Wrangling Logging Levels: How to Right-Size Legacy Logs & Why It Matters
- July 20, 2021
It’s a common story: a team builds software, their user base expands, and a few years pass with developers adding new features and fixing bugs. Slowly but surely, more alarms are fired and errors are thrown. It can be tricky to figure out the source of the alarm or exception if the code was written years ago. Logging and monitoring starts feeling like a game of Whack-a-Mole as problems pop up and disappear, seemingly at random.
This is the situation our customer found itself in with one of its popular security software products. After years of market success, the company found that its customers were using the software in ways they hadn’t predicted on bigger workloads than they had ever imagined. While it was terrific to see the software being used in new and creative ways, it created challenges that several different developers helped to address. Yet, with many developers contributing to the code, it created inconsistencies in the log levels between classes. Additionally, over time the team found that false alarms were being thrown, with logs that were so verbose that it became increasingly difficult to tell what was happening. As a result, engineers were spending more time than desired wading through logs to troubleshoot.
The development team decided things needed to change and turned to NTT DATA to help wrangle their logs into a manageable herd.

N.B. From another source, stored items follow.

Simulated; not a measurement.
{"formula": "La6SiP2S3", "space_group": "C2/m", "property": "orbital make-up of the electronic states", "method": {"name": "r²SCAN+rVV10, with Löwdin's projections of the states", "program": "our DFT code", "known_error": "In our tests on 61 crystals, our DFT code and VASP agreed within 0.05 eV on a centre and 1 point on a share nine times in ten, but another choice of orbitals often changes a share by 10 to 60% of itself, and typically moves a centre by 0.1 eV, or by 0.3 for an early metal's d and 0.7 for a metal's p."}, "notes": ["Our DFT code projects the states on free atoms' orbitals, made orthogonal by Löwdin's method, and our own script averages over energy, so counts and shares are approximate.", "A shell's centre is the mean energy of the middle 80% of its filled states, over all its element's atoms, and its marks are the means around their 10% and 90% points. Its count includes its share of the bonds, so a formally empty shell has one too.", "Energies are from the Fermi level, and states are counted down to −12 eV, or −17 for La 5d, Si 3p, P 3p and S 3p. A shell may have gaps between its marks, so its centre is a mean and needn't be a level. Weight in a distant band can pull a mark far out, and the centre too.", "Densities of states are of both spins, and are converged to about 5%, except beside narrow peaks and in dips. Those at the Fermi level are averaged over about 0.1 eV, so beside a steep edge they take in its tail.", "The rest of the states lies in shells that aren't named, such as most elements' outer s, or in no orbital, as between the atoms. Most metals' empty p shells aren't projected on, so their neighbours' counts and shares take in part of that weight.", "The d shell of La is wide enough to take in part of the neighbours' states, so its weight in the filled states and at the Fermi level can be too high.", "The f shell of La is empty in the free atom, so its count is mixed in from other states, and its weight in the filled states and at the Fermi level depends much on the projection."], "structure": {"cell": {"a": 18.482, "b": 4.246, "c": 8.481, "beta": 103.13}, "sites": [["La", "4i", 0.166, 0, 0.0863], ["La", "4i", 0.1679, 0, 0.5798], ["La", "4i", 0.499, 0, 0.7502], ["Si", "2a", 0, 0, 0], ["P", "4i", 0.3321, 0, 0.6647], ["S", "2c", 0, 0, 0.5], ["S", "4i", 0.3329, 0, 0.1681]], "relaxed_in": "r²SCAN+rVV10", "starting_structure": "a calculated one from the Alexandria database"}, "values": {"filled_shells": {"La 5d": {"electrons_per_atom": 2.0, "centre_eV": null, "lower_mark_eV": null, "upper_mark_eV": -0.6}, "La 4f": {"electrons_per_atom": 0.2, "centre_eV": -2.26, "lower_mark_eV": -4.7, "upper_mark_eV": -0.3}, "Si 3p": {"electrons_per_atom": 3.0, "centre_eV": -1.21, "lower_mark_eV": -1.9, "upper_mark_eV": -0.8}, "P 3p": {"electrons_per_atom": 3.8, "centre_eV": -2.47, "lower_mark_eV": -3.1, "upper_mark_eV": -2.1}, "S 3p": {"electrons_per_atom": 4.6, "centre_eV": -4.23, "lower_mark_eV": -4.7, "upper_mark_eV": -3.4}}, "states_at_the_fermi_level_per_eV_per_atom": 0.32, "mean_states_per_eV_per_atom_in_ranges_from_the_fermi_level": {"−1.5 to 0 eV": 0.43, "−0.3 to 0 eV": 0.28, "0 to 0.3 eV": 0.36, "0 to 1.5 eV": 0.61}, "shares_at_the_fermi_level_percent": {"La 5d": 73, "La 4f": 11, "Si 3p": 5, "S 3p": 4, "P 3p": 3, "the rest": 4}, "states_at_the_fermi_level_per_eV_per_atom_of_its_element": {"La 5d": 0.46, "La 4f": 0.07, "Si 3p": 0.18, "P 3p": 0.063, "S 3p": 0.05}}, "ground_state": {"method": "r²SCAN+rVV10", "program": "our DFT code", "energy_above_hull_meV_per_atom": 15, "magnetic_order": "none"}, "notes_on_the_results": {"notes": ["Part of La 5d lies far down, among the s bands, which pull its lower mark down to −8.3 eV, and can pull its centre too, which comes out at −2.91 eV, so neither is given as a value.", "Within 1.5 eV of the Fermi level the density of states, per eV and atom and averaged over about 0.1 eV, is highest (1.13) at −1.20 eV. It stays above half of that from −1.43 to −1.02 eV. Within 1.5 eV of the Fermi level it is lowest (0.15) at −0.65 eV."]}, "run_times": {"this_property": ["Our DFT code, r²SCAN+rVV10 single point with density of states (12 atoms, 405 k-points, 2,048-point k-mesh for the density of states): 98 s on 16 vCPUs (AMD EPYC)."]}}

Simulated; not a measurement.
{"formula": "Ba6Ni5O15", "space_group": "R32", "property": "infrared spectrum", "method": {"name": "PBEsol+U (U = 6.2 eV on Ni), from the harmonic vibrations at Γ and the Born charges", "program": "dft", "known_error": "In our tests of r²SCAN on 200 measured infrared and Raman lines of 41 crystals, half of the frequencies were within 1.6% and nine in ten within 7%, soft ones worst, but no intensity was compared with a measurement; none of those tests was in PBEsol+U."}, "notes": ["By symmetry, the optical modes are 11A1, seen in Raman spectra alone; 14A2, seen in infrared spectra alone; and 25E, seen in both Raman and infrared spectra.", "The lines are at their harmonic, transverse frequencies. Stability away from Γ wasn't calculated. Only some are described one by one, mostly the strongest. Intensities are areas, averaged over directions and for a mole of the formula as it's written. A relative one has the largest as 100, and is null where symmetry forbids the line. Brackets give the direction of the field that is absorbed. Only the main shares of the kinetic energy are given. A line with no motion named may still stretch bonds.", "The remaining notes are on the crystal's structure and ground state.", "In our tests on oxides of divalent Mn or Ni, the gap in r²SCAN with a U was mostly too narrow, by up to 1.8 eV.", "r²SCAN+U can choose the wrong magnetic order, or give one to a crystal that really has none."], "caution": "Some of these results are doubtful; see the notes after them.", "values": {"infrared_active_lines": 39, "strongest_line_cm-1": 547, "its_intensity_km_per_mol": 2525, "total_intensity_km_per_mol": 14851, "highest_polar_longitudinal_frequency_cm-1": 652, "lines": [{"frequency_cm-1": 68, "symmetry": "E (⊥ c)", "relative_intensity": 2, "raman_active": true, "kinetic_energy": "Ba 95%"}, {"frequency_cm-1": 144, "symmetry": "E (⊥ c)", "relative_intensity": 26, "raman_active": true, "kinetic_energy": "Ba 46%, O 36%, Ni 18%"}, {"frequency_cm-1": 158, "symmetry": "E (⊥ c)", "relative_intensity": 18, "raman_active": true, "kinetic_energy": "O 51%, Ni 36%"}, {"frequency_cm-1": 163, "symmetry": "E (⊥ c)", "relative_intensity": 51, "raman_active": true, "kinetic_energy": "Ni 53%, Ba 28%, O 19%"}, {"frequency_cm-1": 168, "symmetry": "A2 (∥ c)", "relative_intensity": 47, "raman_active": false, "kinetic_energy": "Ba 40%, Ni 38%, O 22%"}, {"frequency_cm-1": 466, "symmetry": "A2 (∥ c)", "relative_intensity": 88, "raman_active": false, "kinetic_energy": "O 58%, Ni 42%", "motion": "stretches Ni–O"}, {"frequency_cm-1": 547, "symmetry": "A2 (∥ c)", "relative_intensity": 100, "raman_active": false, "kinetic_energy": "O 70%, Ni 30%", "motion": "stretches Ni–O"}, {"frequency_cm-1": 603, "symmetry": "E (⊥ c)", "relative_intensity": 74, "raman_active": true, "kinetic_energy": "O 68%, Ni 32%", "motion": "stretches Ni–O"}, {"frequency_cm-1": 610, "symmetry": "E (⊥ c)", "relative_intensity": 70, "raman_active": true, "kinetic_energy": "O 79%, Ni 21%", "motion": "stretches Ni–O"}, {"frequency_cm-1": 637, "symmetry": "A1", "relative_intensity": null, "raman_active": true, "kinetic_energy": "O 85%, Ni 15%", "motion": "stretches Ni–O"}], "all_absorbing_lines_cm-1": [68, 78, 83, 95, 102, 107, 111, 113, 125, 144, 158, 158, 163, 168, 178, 196, 234, 264, 264, 297, 325, 344, 367, 391, 399, 399, 405, 422, 429, 466, 480, 543, 547, 563, 570, 594, 603, 610, 616], "their_relative_intensities": [2, 2, 1, 7, 4, 5, 11, 0, 10, 26, 1, 18, 51, 47, 1, 0, 0, 9, 1, 0, 0, 1, 0, 8, 0, 1, 0, 3, 3, 88, 0, 3, 100, 2, 16, 9, 74, 70, 14]}, "structure": {"cell": {"a": 9.937, "c": 12.726}, "sites": [["Ba", "9d", 0.6487, 0, 0], ["Ba", "9e", 0.3356, 0, 0.5], ["Ni", "3a", 0, 0, 0], ["Ni", "6c", 0, 0, 0.2099], ["Ni", "6c", 0, 0, 0.4049], ["O", "9e", 0.8564, 0, 0.5], ["O", "18f", 0.0076, 0.1499, 0.6865], ["O", "18f", 0.014, 0.8596, 0.1239]], "relaxed_in": "r²SCAN+U (U = 2.4 eV on Ni)", "starting_structure": "a calculated one from the Materials Project"}, "ground_state": {"method": "r²SCAN+U", "program": "dft", "energy_above_hull_meV_per_atom": 0, "magnetic_order": "ferromagnetic", "kind_of_order_is_decided_in_this_method": false}, "notes_on_the_results": {"notes": ["Perturbation theory here doesn't take r²SCAN+U with spin, so the crystal was relaxed again in PBEsol+U, with a U of 6.2 eV on Ni. These results are for that crystal, and the structure that is given is the one from which it began. The new cell is 2.4% smaller, and its gap on the k-mesh is 1.23 eV.", "The second strongest line, at 466 cm⁻¹, is 88% as strong as the strongest, so a small error could make them change places.", "The Born charges, as means over directions and each element's atoms, are 3.04 for Ba, 2.27 for Ni and −1.97 for O.", "The remaining notes are on the crystal's structure and ground state.", "The magnetic order is undecided, since the lowest states are too close to rank with confidence. The spins lie 7.1 Å or more apart and hardly couple, so they would be paramagnetic at all but the lowest temperatures."]}, "run_times": {"this_property": ["PBEsol+U single point, 2 runs (26 atoms, spin-polarised): 1.9 min (32 k-points) and 2.5 min (108 k-points) on 4 vCPUs (Intel Xeon).", "PBEsol+U relaxation (26 atoms, 32 k-points, spin-polarised, 8 steps): 4.9 min on 16 vCPUs (Intel Xeon).", "PBEsol+U single point with band energies, 3 runs (26 atoms, 108 k-points, spin-polarised): from 36 s (bands at 26 k-points) to 2.2 min (bands at 43 k-points) on 16 vCPUs, summing to 4.8 min.", "PBEsol+U DFPT Γ-point phonons, permittivity and Born charges with their ground state (26 atoms, 80 k-points, 96-point k-mesh for the field's response in a reduced basis, spin-polarised): 52 min on 16 vCPUs (AMD EPYC).", "Together these used 17 vCPU-hours."]}}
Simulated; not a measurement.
{"formula": "C8H7NO3S", "space_group": "P2_1/m", "property": "refractive index and optical absorption", "method": {"name": "r²SCAN+rVV10 by independent particles, moved to HSE06's gap, without excitons, local fields, phonons or spin–orbit coupling", "program": "dft", "known_error": "In our tests on three crystals of molecules or rare-gas atoms the refractive index was 6 to 9% too high, partly because their relaxed cells are denser than the measured ones."}, "notes": ["Local fields, which are strong in a molecule or a molecular ion, would lower the index most along its bonds, and can halve the birefringence, though they hardly changed a carbonate's.", "The onsets rest on HSE06's gap, which is too narrow in such crystals, and leave out excitons, which lower a real edge and so take back much of that error, or reverse it. In our two tests, that gap lay 0.3 and 0.4 eV above the measured edge of absorption.", "Coordinates of k are in the reciprocal axes of the conventional cell.", "The remaining notes are on the crystal's structure and ground state.", "In a crystal of molecules, the gap in r²SCAN+rVV10 was typically 35 to 45% narrower than by G₀W₀ in our tests."], "structure": {"cell": {"a": 7.299, "b": 6.563, "c": 8.666, "beta": 103.14}, "sites": [["C", "2e", 0.0682, 0.25, 0.0297], ["C", "2e", 0.0652, 0.25, 0.1891], ["C", "2e", 0.2392, 0.25, 0.984], ["C", "2e", 0.2369, 0.25, 0.2996], ["C", "2e", 0.4108, 0.25, 0.0912], ["C", "2e", 0.4061, 0.25, 0.2512], ["C", "2e", 0.8399, 0.25, 0.5989], ["C", "2e", 0.9028, 0.25, 0.8947], ["H", "2e", 0.2398, 0.25, 0.4253], ["H", "2e", 0.5425, 0.25, 0.0536], ["H", "2e", 0.538, 0.25, 0.3384], ["H", "2e", 0.6971, 0.25, 0.6176], ["H", "2e", 0.932, 0.25, 0.2244], ["H", "4f", 0.139, 0.614, 0.4673], ["O", "2e", 0.738, 0.25, 0.9001], ["O", "4f", 0.2549, 0.0632, 0.7135], ["N", "2e", 0.9644, 0.25, 0.755], ["S", "2e", 0.1985, 0.25, 0.7765]], "relaxed_in": "r²SCAN+rVV10", "starting_structure": "a measured one from the Crystallography Open Database"}, "values": {"refractive_index_at_long_wavelengths": 1.76, "electronic_permittivity": 3.09, "refractive_index_at_589_nm": 1.8, "refractive_index_at_589_nm_by_polarisation": {"along b": 1.56, "at 25° from a": 1.9, "at 12° from c": 1.92}, "birefringence_at_long_wavelengths": 0.324, "birefringence_at_589_nm": 0.364, "abbe_number": 24, "onset_of_direct_absorption_at_1_per_μm_eV": 4.62, "onset_above_band_gap_eV": 0.04, "onset_of_direct_absorption_at_10_per_μm_eV": 4.88, "direct_absorption_at_589_nm_per_μm": 0, "efficiency_of_an_ideal_solar_cell_0.5_μm_thick_by_direct_absorption_percent": 0.0}, "ground_state": {"method": "r²SCAN+rVV10", "program": "dft", "energy_above_hull_meV_per_atom": 262, "magnetic_order": "none"}, "notes_on_the_results": {"notes": ["Every transition is moved up by 0.89 eV, which makes the least direct gap 4.62 eV, as in HSE06. The band gap in HSE06 is 4.58 eV, and without phonons nothing is absorbed between the two.", "The transition across r²SCAN+rVV10's least direct gap, at a point near k = (0.44, 0, −0.33), is weak: its Kane energy 2|p|²/m is 0.08 eV, as a mean over polarisations. The first transition at that point whose mean Kane energy is 1 eV or more lies 0.29 eV higher.", "Some polarisation reaches 1 per μm at 4.62 eV, and at 4.89 eV all of them do, a spread of 0.26 eV. The first polarisation lies at 45° from a and the last at 31° from c, 89° apart.", "Up to 12 eV, the mean ε₂, smoothed by 0.1 eV, has 5 peaks, of which the lowest in energy and the most prominent are 4.8 at 5.3 eV, 4.2 at 6.0 eV, 2.1 at 7.9 eV and 2.5 at 10.8 eV.", "The remaining notes are on the crystal's structure and ground state.", "Its volume ends 6% smaller than in the measured structure from which it began. The calculation leaves out thermal and zero-point expansion."]}, "run_times": {"this_property": ["HSE06 single point with band energies (40 atoms, 18 k-points, bands at 7 k-points): 22 s on 16 vCPUs (AMD EPYC).", "r²SCAN+rVV10 single point with independent-particle optics (40 atoms, 48 k-points, 166 bands, k·p interpolation between the k-points): 21 s on 16 vCPUs (AMD EPYC).", "r²SCAN+rVV10 single point with independent-particle optics (40 atoms, 48 k-points, 1 k-point for the optics, 61 empty bands): 14 s on 16 vCPUs (AMD EPYC).", "Together these used 15 vCPU-minutes."]}}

Our Site Reliability Engineering (SRE) team started by reviewing logs and talking with those team members responsible for log monitoring and root cause analysis. The team quickly found several inconsistencies in how developers added logging to the application, especially when it comes to log levels. Another major problem was that logger was set to send logs at a very low level or threshold, causing a lot of unnecessary information to be added to log files. Sifting through this unneeded data added unnecessary time to the log management process.
Let’s have a pause here and do a quick recap on log levels. The key thing to remember here is that it’s all about how much detail you want to see in your logs. You may have a log printed for every line your program hits or you may have none. Or you can just log the important events such as errors or warnings. Log levels helps you to categorize your logs based on their importance and urgency. Some common log levels are FATAL, ERROR, WARN, INFO, DEBUG, TRACE and ALL.
The lower you go in the list, the more details you’ll get. For example, if you set your log level to FATAL you won’t get any error, warning or info logs at all. Conversely, if you set your log level to ALL, you’ll have a very noisy log file, the result of which is that it can be a real headache to find what you’re really looking for. Yet, if you chose not to log anything or very little, you could miss that very important piece of information that will help you solve the problem at hand. So, adding the correct logging lines at the correct places and setting their levels properly can save you priceless time -- especially when you’re dealing with problems happening in your production environment.
With this explanation in hand, the idea was simple: get rid of unnecessary logs, set proper log levels and observe the results. However, with a large, old code base, things are not that easy.
Addressing log levels
The first challenge we had was the monolithic structure of the application. We had to scan each file that produced logs and fix them with an appropriate log level. Additionally, while we were not the ones who developed the application, it was difficult to tell which details should be in the logs and which should not.
Collaborating with the customer, we went through the whole application and adjusted the logs and log levels. We also added some conditionals when it comes to debugging logs. Putting unnecessary calculations behind a log level check helped us to save computation resources, too, as we told the application not to calculate anything if the application level is not set to debug. Even though it’s a small change, when you have hundreds of lines of such calculations, it can slow down your program and can be quite costly.
When developing software, as in life, preventing problems is a much better way than trying to fix them after they occur. Adding logs to your software is no different; it’s crucial to start correctly and keep that posture as your software grows. It’s always a good idea to have standards and make sure your developers follow them.
Example standards we recommend are including testing and documentation as a major part of the development process, and having your logs sanitized and in order. This second standard happens to also be very important if you don’t want to waste valuable man hours and resources.
After helping our customer assess its log levels, tuning for the right level of data and alerts, its developers have found a significant decrease in the amount of time they spend on log management and have decreased their false alerts. Moreover, tracing alarms has become faster and less of a ‘needle in a haystack’ exercise, allowing the team to address issues quickly, keeping the reputation of its market-leading software in tact.